Prompt »
Return each line of the entries that holds the string "HISS".

Task material »

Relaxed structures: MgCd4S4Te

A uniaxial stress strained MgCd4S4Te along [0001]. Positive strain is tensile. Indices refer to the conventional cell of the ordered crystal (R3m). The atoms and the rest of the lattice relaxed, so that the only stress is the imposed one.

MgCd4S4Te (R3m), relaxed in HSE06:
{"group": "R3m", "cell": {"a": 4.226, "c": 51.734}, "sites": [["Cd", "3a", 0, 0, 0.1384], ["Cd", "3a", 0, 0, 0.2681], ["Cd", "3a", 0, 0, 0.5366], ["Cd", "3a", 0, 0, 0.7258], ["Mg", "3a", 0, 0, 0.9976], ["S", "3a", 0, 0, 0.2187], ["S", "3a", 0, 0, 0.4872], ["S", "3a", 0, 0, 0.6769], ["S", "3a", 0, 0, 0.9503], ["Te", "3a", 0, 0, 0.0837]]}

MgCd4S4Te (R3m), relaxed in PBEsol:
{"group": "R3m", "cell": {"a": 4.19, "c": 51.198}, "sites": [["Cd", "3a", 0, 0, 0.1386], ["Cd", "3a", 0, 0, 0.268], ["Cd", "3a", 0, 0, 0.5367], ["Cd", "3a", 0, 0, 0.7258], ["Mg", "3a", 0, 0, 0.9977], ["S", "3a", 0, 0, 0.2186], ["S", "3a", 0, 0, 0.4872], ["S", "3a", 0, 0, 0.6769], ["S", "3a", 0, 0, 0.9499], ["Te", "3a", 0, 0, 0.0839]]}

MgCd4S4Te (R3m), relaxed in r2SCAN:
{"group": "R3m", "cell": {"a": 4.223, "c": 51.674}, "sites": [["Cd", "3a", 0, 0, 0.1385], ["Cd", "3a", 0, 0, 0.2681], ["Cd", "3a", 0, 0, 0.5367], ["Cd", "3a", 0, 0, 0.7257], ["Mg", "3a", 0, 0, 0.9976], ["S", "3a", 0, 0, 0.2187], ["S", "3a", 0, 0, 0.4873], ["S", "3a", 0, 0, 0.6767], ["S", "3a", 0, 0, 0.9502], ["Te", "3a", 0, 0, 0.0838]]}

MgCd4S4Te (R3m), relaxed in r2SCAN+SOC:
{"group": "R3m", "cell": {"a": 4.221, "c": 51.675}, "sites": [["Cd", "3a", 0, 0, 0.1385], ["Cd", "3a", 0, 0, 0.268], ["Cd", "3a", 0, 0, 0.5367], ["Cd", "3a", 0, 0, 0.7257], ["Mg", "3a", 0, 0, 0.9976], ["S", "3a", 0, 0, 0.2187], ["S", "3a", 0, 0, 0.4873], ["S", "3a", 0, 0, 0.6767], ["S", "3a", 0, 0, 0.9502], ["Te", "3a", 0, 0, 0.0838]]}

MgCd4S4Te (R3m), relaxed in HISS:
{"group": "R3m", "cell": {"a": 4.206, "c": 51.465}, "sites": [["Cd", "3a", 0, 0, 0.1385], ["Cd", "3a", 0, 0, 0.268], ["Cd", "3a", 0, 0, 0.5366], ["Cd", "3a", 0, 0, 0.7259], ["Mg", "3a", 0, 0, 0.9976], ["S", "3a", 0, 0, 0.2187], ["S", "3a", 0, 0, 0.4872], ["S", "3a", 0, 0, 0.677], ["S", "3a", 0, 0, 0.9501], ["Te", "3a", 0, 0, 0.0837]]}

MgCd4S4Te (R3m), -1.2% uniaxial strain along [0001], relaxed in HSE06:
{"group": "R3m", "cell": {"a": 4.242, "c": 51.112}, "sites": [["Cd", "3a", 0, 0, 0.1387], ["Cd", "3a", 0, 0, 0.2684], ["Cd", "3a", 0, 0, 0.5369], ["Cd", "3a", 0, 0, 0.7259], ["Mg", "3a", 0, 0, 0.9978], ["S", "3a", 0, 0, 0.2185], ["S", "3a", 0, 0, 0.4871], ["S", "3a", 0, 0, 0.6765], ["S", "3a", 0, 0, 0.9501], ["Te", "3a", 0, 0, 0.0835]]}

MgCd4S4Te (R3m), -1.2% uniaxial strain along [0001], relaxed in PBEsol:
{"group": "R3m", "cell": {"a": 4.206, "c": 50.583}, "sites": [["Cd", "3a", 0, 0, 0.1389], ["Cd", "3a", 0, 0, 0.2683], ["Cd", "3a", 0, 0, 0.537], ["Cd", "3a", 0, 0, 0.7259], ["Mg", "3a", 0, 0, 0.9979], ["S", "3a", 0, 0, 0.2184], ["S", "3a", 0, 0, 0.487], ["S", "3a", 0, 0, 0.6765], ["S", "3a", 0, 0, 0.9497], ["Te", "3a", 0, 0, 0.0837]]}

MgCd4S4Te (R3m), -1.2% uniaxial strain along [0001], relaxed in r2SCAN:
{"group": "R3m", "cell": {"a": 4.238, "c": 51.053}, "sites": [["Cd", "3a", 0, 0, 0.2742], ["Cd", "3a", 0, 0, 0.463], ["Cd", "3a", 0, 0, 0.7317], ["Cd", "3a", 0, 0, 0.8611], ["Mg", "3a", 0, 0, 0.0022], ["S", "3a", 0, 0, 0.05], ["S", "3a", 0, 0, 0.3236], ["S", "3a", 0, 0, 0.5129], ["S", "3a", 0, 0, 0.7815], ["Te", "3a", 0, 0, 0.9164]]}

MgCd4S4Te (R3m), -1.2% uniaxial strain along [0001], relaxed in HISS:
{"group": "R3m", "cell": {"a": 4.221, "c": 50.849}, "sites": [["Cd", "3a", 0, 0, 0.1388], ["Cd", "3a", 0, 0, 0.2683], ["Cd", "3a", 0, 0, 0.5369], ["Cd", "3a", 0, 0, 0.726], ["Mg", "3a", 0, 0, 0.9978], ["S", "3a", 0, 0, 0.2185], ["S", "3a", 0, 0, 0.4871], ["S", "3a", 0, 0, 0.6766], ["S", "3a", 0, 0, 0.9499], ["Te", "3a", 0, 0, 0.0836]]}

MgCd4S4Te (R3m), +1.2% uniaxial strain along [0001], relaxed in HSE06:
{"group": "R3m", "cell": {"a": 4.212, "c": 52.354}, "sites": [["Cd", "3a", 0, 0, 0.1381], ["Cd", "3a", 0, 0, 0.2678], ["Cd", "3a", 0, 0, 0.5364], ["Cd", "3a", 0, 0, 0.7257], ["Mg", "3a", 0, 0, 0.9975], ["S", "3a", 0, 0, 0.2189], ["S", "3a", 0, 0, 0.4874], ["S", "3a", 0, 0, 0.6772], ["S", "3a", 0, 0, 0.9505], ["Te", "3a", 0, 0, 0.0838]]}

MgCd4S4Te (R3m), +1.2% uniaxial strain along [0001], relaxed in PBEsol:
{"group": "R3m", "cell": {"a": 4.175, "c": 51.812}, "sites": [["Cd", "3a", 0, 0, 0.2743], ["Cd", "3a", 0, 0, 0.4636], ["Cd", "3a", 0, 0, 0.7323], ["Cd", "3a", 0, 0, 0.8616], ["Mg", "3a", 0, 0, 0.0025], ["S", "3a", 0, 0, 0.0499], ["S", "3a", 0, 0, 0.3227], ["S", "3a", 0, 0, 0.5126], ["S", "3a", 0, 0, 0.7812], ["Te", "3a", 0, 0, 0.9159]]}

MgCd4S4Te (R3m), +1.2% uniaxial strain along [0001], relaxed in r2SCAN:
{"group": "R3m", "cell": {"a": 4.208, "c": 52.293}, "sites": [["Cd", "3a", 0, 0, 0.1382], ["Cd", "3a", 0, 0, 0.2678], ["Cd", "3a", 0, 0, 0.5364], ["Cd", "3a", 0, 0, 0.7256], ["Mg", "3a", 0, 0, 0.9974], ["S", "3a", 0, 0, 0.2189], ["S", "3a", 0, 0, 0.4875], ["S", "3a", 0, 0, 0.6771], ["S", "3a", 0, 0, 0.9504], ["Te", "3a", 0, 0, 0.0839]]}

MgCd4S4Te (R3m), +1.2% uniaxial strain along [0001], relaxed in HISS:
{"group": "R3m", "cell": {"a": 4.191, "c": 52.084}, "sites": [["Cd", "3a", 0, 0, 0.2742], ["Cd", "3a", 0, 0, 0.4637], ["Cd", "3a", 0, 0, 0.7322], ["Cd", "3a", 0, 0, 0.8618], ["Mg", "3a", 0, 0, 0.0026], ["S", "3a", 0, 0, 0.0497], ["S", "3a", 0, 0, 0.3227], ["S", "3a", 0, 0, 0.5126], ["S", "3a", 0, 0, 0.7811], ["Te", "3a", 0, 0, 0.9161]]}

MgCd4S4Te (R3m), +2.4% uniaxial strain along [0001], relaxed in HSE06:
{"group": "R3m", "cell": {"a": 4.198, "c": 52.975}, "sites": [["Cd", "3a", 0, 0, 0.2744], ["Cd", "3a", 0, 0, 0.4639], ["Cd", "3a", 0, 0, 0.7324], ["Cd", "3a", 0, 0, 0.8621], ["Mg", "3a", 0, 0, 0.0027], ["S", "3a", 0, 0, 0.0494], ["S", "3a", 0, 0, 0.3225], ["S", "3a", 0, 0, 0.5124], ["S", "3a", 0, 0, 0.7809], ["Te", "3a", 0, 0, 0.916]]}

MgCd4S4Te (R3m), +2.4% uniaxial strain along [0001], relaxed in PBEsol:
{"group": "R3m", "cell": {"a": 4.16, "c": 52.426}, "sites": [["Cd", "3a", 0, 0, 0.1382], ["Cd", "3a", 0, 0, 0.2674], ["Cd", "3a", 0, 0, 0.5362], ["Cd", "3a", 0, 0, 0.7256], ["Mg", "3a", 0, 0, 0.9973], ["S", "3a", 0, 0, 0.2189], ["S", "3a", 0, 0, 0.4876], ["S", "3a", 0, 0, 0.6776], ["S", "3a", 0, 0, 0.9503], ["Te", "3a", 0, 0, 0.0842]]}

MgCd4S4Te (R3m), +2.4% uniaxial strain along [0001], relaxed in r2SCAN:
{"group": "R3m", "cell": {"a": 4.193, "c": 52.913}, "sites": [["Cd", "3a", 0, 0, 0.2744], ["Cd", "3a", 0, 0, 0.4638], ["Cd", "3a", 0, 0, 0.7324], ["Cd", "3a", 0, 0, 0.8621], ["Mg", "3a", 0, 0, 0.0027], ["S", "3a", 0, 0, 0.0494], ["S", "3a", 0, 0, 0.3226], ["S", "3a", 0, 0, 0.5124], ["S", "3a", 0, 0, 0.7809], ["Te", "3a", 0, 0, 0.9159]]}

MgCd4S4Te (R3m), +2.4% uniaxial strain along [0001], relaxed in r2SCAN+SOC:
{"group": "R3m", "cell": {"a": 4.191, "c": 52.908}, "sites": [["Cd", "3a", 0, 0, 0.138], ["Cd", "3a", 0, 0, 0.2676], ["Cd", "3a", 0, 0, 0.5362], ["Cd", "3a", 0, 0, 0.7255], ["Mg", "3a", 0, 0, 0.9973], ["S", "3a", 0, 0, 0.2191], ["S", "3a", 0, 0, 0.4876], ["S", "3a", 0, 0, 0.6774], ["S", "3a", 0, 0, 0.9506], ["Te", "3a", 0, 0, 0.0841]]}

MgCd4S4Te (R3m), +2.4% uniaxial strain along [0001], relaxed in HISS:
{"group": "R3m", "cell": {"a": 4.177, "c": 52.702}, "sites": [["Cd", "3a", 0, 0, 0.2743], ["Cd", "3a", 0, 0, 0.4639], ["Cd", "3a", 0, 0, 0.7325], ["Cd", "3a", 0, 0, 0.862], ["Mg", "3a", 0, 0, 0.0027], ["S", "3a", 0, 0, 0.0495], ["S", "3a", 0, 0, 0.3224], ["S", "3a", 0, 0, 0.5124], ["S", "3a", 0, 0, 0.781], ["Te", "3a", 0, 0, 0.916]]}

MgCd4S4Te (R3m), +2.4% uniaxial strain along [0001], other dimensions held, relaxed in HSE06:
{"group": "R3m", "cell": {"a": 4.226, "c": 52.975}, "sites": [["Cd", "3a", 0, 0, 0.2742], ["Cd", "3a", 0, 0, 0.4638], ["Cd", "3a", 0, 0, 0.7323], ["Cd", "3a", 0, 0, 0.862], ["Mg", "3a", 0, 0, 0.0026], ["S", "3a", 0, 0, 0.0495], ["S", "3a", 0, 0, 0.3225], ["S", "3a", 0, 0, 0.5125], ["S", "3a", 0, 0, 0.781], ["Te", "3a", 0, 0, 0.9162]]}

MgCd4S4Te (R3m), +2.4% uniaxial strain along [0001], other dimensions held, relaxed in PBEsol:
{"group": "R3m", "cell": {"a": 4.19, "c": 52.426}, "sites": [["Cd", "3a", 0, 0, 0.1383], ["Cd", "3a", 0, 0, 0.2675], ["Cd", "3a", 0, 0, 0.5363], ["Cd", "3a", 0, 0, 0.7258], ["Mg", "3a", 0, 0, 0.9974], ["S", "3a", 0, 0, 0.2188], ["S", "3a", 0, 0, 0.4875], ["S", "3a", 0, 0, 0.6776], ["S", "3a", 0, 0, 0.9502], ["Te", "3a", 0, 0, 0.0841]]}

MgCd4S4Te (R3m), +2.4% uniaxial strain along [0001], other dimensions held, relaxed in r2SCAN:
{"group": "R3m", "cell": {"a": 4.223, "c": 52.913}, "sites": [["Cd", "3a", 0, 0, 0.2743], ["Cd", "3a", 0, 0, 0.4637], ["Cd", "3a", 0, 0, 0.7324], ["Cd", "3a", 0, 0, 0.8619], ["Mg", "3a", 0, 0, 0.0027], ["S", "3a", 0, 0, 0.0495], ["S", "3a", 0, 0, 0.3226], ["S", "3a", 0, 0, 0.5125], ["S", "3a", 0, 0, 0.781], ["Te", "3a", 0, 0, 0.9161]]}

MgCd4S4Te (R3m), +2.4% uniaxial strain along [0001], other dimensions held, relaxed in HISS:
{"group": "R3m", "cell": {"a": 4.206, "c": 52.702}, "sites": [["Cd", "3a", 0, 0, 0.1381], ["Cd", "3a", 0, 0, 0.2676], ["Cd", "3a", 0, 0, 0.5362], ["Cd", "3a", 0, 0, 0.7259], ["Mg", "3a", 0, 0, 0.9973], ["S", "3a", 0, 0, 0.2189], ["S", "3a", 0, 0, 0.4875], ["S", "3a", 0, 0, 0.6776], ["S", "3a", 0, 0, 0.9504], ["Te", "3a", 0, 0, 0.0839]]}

Solution to this problem »
MgCd4S4Te (R3m), relaxed in HISS:
MgCd4S4Te (R3m), -1.2% uniaxial strain along [0001], relaxed in HISS:
MgCd4S4Te (R3m), +1.2% uniaxial strain along [0001], relaxed in HISS:
MgCd4S4Te (R3m), +2.4% uniaxial strain along [0001], relaxed in HISS:
MgCd4S4Te (R3m), +2.4% uniaxial strain along [0001], other dimensions held, relaxed in HISS:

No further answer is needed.